Broc recently blogged about efforts to move away from the quarterly earnings guidance grind, including the desire by many CFOs to see the practice of quarterly earnings guidance go the way of the dinosaur. A recent NIRI survey suggests that while there are some encouraging developments on the earning guidance front, radical change in this practice is certainly not going to happen overnight.
Of the companies responding to the NIRI survey, 34% indicated that they had discontinued guidance within the past 5 years. Those who discontinued guidance reported a relatively indifferent reaction from the investor community (62% reported indifference from the sell side while 47% reported indifference from the buy side), along with a generally positive reaction from senior management (88% reported a positive management reaction). For those survey respondents discontinuing guidance, most reported either a neutral impact on the company’s stock valuation (45%), or no opinion about the impact on stock valuation (42%).

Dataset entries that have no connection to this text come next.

Simulation summary

- In3AlAs4 [P-43m]: r²SCAN electronic permittivity by r2SCAN 10.96
- Bi2SeS2 [Pnma]: r²SCAN electronic permittivity by r2SCAN 13.89
- GeHfO4 [I41/a]: r²SCAN electronic permittivity by r2SCAN 4.34
- monoclinic GaInO3: r²SCAN electronic permittivity by r2SCAN 3.87
- Ag2HgSe4Si [I-42m]: r²SCAN electronic permittivity by r2SCAN 9.09
- Ge2I6Pb [R-3m]: r²SCAN electronic permittivity by r2SCAN 6.74
- Hf7O16Ti [P2]: r²SCAN electronic permittivity by r2SCAN 4.63
- defect chalcopyrite CdGa2Te4: r²SCAN electronic permittivity by r2SCAN 8.67
- CuPdRbS5 [P21/m]: r²SCAN electronic permittivity by r2SCAN 7.26
- Be2CuGaTe4 [I-4]: r²SCAN electronic permittivity by r2SCAN 8.64
- langbeinite-type Ba2O12Si3Zr2: r²SCAN electronic permittivity by r2SCAN 3.27
- monoclinic InO4Ta: r²SCAN electronic permittivity by r2SCAN 4.49
- La4O9Sr3 [Cc]: r²SCAN electronic permittivity by r2SCAN 4.20
- MgHgZn2Se4 [I-42m]: r²SCAN electronic permittivity by r2SCAN 6.44
- Ba2O6SbSc [Fm-3m]: r²SCAN electronic permittivity by r2SCAN 4.20
- HoPO4 [I41/amd]: r²SCAN electronic permittivity by r2SCAN 3.11
- MoN3Y [C2/c]: r²SCAN electronic permittivity by r2SCAN 7.18
- spinel Al2S4Zn: r²SCAN electronic permittivity by r2SCAN 5.80
- CdAlSbS [Pca21]: r²SCAN electronic permittivity by r2SCAN 7.73
- B15SbSe16 [Cm]: r²SCAN electronic permittivity by r2SCAN 7.93
- CaO4Sn3 [P-62c]: r²SCAN electronic permittivity by r2SCAN 6.19
- CuC3H6S3I [P-1]: r²SCAN electronic permittivity by r2SCAN 3.84
- BaP2 [P21/c]: r²SCAN electronic permittivity by r2SCAN 9.17
- CH2 [Pnma]: r²SCAN electronic permittivity by r2SCAN 2.59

Among those companies that continue to provide guidance, the vast majority reported providing guidance on earnings per share and revenue. Of the survey respondents providing guidance, 82% cited the need to ensure sell-side consensus and that market expectations are reasonable as the reasons for continuing to provide guidance on quantifiable financial measurements. Only 27% of the companies reported providing guidance for quarterly estimates, with 58% reporting that they provide annual estimates. 82% of the companies providing guidance indicate that they were not considering changing the frequency with which they provide that guidance. Unfortunately for all of those CFOs out there who would like to see an end to earnings guidance, a surprising 90% of the survey respondents indicated that their company was not considering any change to the policy of providing earnings guidance.
We will continue to update our “Earnings Releases” Practice Area with information on the latest earnings guidance developments.
Options Backdating: Former Brocade CFO Charged With Turning a Blind Eye to Misconduct
On Friday, the SEC announced charges against the former CFO and COO of Brocade Communications Systems for his involvement in the company’s options backdating efforts. These charges come shortly after the criminal conviction of former Brocade CEO Gregory Reyes, which Broc blogged about earlier this month.
According to the SEC’s complaint, Michael J. Byrd was allegedly involved in the backdating practices in his role as CFO and later as COO of Brocade. The allegations point out Byrd’s involvement with backdated grants to new employees through the company’s so-called “part-time” program, where, in order to establish a tortured basis for meeting an accounting interpretation of the definition of an “employee,” new hires were to be paid for “four hours a week until they start.” It is alleged that option grants were made through offer letters dated well in advance of the actual hiring decision, along with directives to treat the employees as part-time from the date the options were granted. Byrd is also alleged to have been involved with interviewing and hiring candidates – thus fully aware of the timing of these events – while at the same time signing minutes of purported Committee meetings designating earlier (and advantageous) hiring dates. The complaint alleges that Byrd received one backdated grant, and he is charged with filing a false Form 5 reporting that grant.
As noted in this CFO.com article, Byrd was originally expected to testify at the criminal trial for Reyes, but for unknown reasons the prosecution never called him as a witness. The article states: “In a follow-up interview with CFO.com, Potter [Byrd’s attorney] said he did not know why Byrd was never called, but said his client had cooperated fully with both the SEC and the DoJ as a witness, and that at no point in the investigation had his client assumed status as a target of federal prosecutors. ‘He never entered into a cooperation agreement,’ Potter told CFO.com. ‘He volunteered his cooperation as a witness.’”
Interestingly, despite Linda Chatman Thomsen’s statement in the press release that “[t]his case confirms the Commission’s commitment to pursuing not just those who perpetrate financial fraud, but the corporate gatekeepers who allow it to happen on their watch,” no officer and director bar is sought for Byrd. The SEC is seeking only disgorgement and civil money penalties in this particular case, raising the question: “what does it take to get an O&D bar these days?”
Hewlett-Packard Sued by CNET Reporters over Spying Fiasco
Nearly a year has gone by since the details of Hewlett-Packard’s investigation into a boardroom leak began to surface, and there is no doubt that at this point H-P would like to move on from this scandal. Now, as reported last week in this CNET article, three reporters at CNET News.com and members of two of the reporters’ families have decided to sue H-P in California state court. The plaintiffs seek unspecified damages for invasion of privacy, intentional infliction of emotional distress and violations of a state law prohibition against “unfair, fraudulent and deceptive practices.” Former H-P board of directors chair Patricia Dunn and former H-P attorney Kevin Hunsaker are also named as defendants in the lawsuit suit.
Prior to this lawsuit, justice had been relatively swift for H-P. The company had settled civil charges with California’s Attorney General, and also settled SEC disclosure charges earlier this year. Criminal charges against Dunn, Hunsaker and two others were dismissed. The practice of “pretexting” was also addressed in a surprisingly quick manner by Congress with the enactment of the Telephone Records and Privacy Protection Act of 2006, which was signed into law by the President back in January of this year.